The Rev. Anna Blaedel: "I am a self-avowed practicing homosexual."

The Rev. Anna Blaedel: “I am a self-avowed practicing homosexual.”

Three clergypersons from the Iowa Annual Conference of The United Methodist Church have filed a formal complaint against their former episcopal leader, Bishop Julius Trimble, for “disobedience to the order and discipline of The United Methodist Church” and an unwillingness to do the work of ministry entailed by a bishop. Trimble has recently been reassigned to the Indiana Annual Conference. The complaint from the Revs. Craig Peters, Mike Morgan, and John Gaulke was sent to Bishop Gregory Palmer and Bishop Hee-Soo Jung, president and secretary of the North Central Jurisdiction College of Bishops. Fourteen additional lay and clergy members of the Iowa Annual Conference added their names to the complaint from Peters, Morgan, and Gaulke.

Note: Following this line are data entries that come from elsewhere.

Calculated properties

[r²SCAN+rVV10] Zr2N (space group I41/amd): enthalpy of formation = -1.43 eV atom⁻¹
[GGA-PBEsol] tetragonal Cu₂ZnGeTe₄ (space group I-42m), In substitutional on Ge (InGe), on 1 of 4 sublattice sites: ΔE_sub = -0.58 eV
[GGA-PBEsol] tetragonal ordered NbCoSi₀.₅Ge₀.₅ (space group P-4m2): calculated VBM–CBM gap = 0.92 eV
[r²SCAN] Ga2Al4N3P3 (space group Cm), neutral Al vacancy (site 4 of 4), 48-atom cell (remark: doubtful: the result may have an error that comes from the set-up or the analysis): mean outward displacement of first-shell atoms from the defect site = 0.375 Å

Calculated properties

La2O6RhSc (P21/c), mobile electrons / r²SCAN with spin–orbit coupling / Seebeck coefficient at 900 K and a carrier concentration of 1e+18 cm⁻³: -788 μV/K / Seebeck coefficient at 900 K and a carrier concentration of 1e+19 cm⁻³: -589 μV/K / Seebeck coefficient at 900 K and a carrier concentration of 1e+20 cm⁻³: -391 μV/K / Seebeck coefficient at 900 K and a carrier concentration of 1e+21 cm⁻³: -197 μV/K
IrMgO6Rh2 (R3) / DFT (r2SCAN) / vib. free energy (50 K): 74 meV/atom / vib. free energy (100 K): 73 meV/atom / vib. free energy (200 K): 67 meV/atom / vib. free energy (298 K): 54 meV/atom / vib. free energy (600 K): -20 meV/atom / vib. free energy (1000 K): -172 meV/atom
LuMoO4 (C2/c), 600 K / r²SCAN+U / 50% thermal conductivity accumulation frequency at 100 nm grain size: 79 cm^-1 / 90% thermal conductivity accumulation frequency at 100 nm grain size: 441 cm^-1
Nd2O5S2Ti2 (I4/mmm) / DFT (r2SCAN) / constant-volume specific heat capacity at 298 K: 0.426 kJ/(kg K)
LaYO$_3$ (C2/m, monoclinic), (001) surface plane, 11.4 Å film; DFT (LDA); electron affinity χ 1.8 eV
SrNi$_2$As$_2$ (I4/mmm, tetragonal), P atom occupying an As lattice site (PAs), under +3% of biaxial strain in the (001) plane (on the ordered crystal's own axes), 25% P; DFT-PBE; unit-cell edge length a 4.279 Å; length of lattice vector c 9.952 Å; mean dopant-site bond length (CN = 4) 2.241 Å; relative variation of the volume per atom -2.004 %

compound & space group & system & method & remark & cell volume per atom [A^3/atom] & experiment \\
\hline
Li$_3$PSe$_3$Te & Cm & +0.75% equibiaxial strain in (100) & BLYP & - & 27 & - \\
AsBaCaF & P4/nmm & - & DFT-LDA & - & 25 & - \\
CaCdO$_2$ & R$\bar{3}$m & - & SevenNet-l3i5 (machine-learned potential) & - & 14 & - \\
PtSiTi & F$\bar{4}$3m & - & PET-MAD-S 1.6 (machine-learned potential) & - & 17 & - \\
CCaCsFO$_3$ & P$\bar{6}$m2 & - & r2SCAN meta-GGA & - & 16 & CCaCsFO3 (P-62m): volume 16.19 Å³/atom (293 K, diffraction) \\
InO$_2$V & R$\bar{3}$m & - & rMS-RPBEl & doubtful: the cells may be in different spin or electronic states, so their differences needn't come from the stated change & 13 & - \\
AlCuGa$_4$Te$_8$ & P$\bar{4}$2m & - & r2SCAN+rVV10+SOC & - & 30 & - \\
Ga3Al2BN6 & P3m1 & - & HISS & - & 10 & - \\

Computed values

1. orthorhombic MgSO$_4$ [Cmcm], at p = 5 GPa: r²SCAN50 calculated direct band gap 12.13 eV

The focus of the complaint centers on the public testimony of the Rev. Anna Blaedel, a campus minister at the University of Iowa Wesley Center, when she announced before her colleagues at the Iowa Annual Conference in June, “I am a self-avowed practicing homosexual. Or in my language, I am out, queer, partnered, clergy.”

In response to Blaedel’s public comments, the clergypersons filed a complaint against the campus minister. After one supervisory response meeting, the bishop was unsuccessful in obtaining a mutually agreeable just resolution. Bishop Trimble summarily – and incorrectly – dismissed the complaint against the Rev. Blaedel and reappointed her as an ordained clergyperson.

The Iowa ministers who filed the complaint point out that Bishop Trimble does not have the right – according to the Judicial Council – to “legally negate, ignore, or violate provisions of the Discipline with which [he] disagrees, even when the disagreements are based upon conscientious objections to those provisions” (Decision 886).

The concerned clergypersons also contend that Bishop Trimble’s failure to provide a written explanation of the dismissal of the complaints is a failure to do the work of ministry of a bishop. “The disruption caused by Rev. Blaedel’s admission and the bishop’s dismissal of the complaint has been severe,” write the three pastors, “impacting local church members and clergy across the Iowa Annual Conference who do not understand why the clear standards of our Discipline have been ignored. Bishop Trimble made no provision for a process of healing, which constitutes a failure to do the work of ministry and a violation of the requirements of the Discipline.”

In his negligence to the process of the handling complaints, the ministers contend that Bishop Trimble failed to consult with – or even notify – the complainants before dismissing the complaint.

“We are reluctant to file this complaint and do so out of love for our church and its integrity,” state the clergypersons. “The integrity and trustworthiness of the church is undermined when a bishop chooses to arbitrarily ignore violations of our covenant life, especially when those violations are as public as Rev. Blaedel’s.”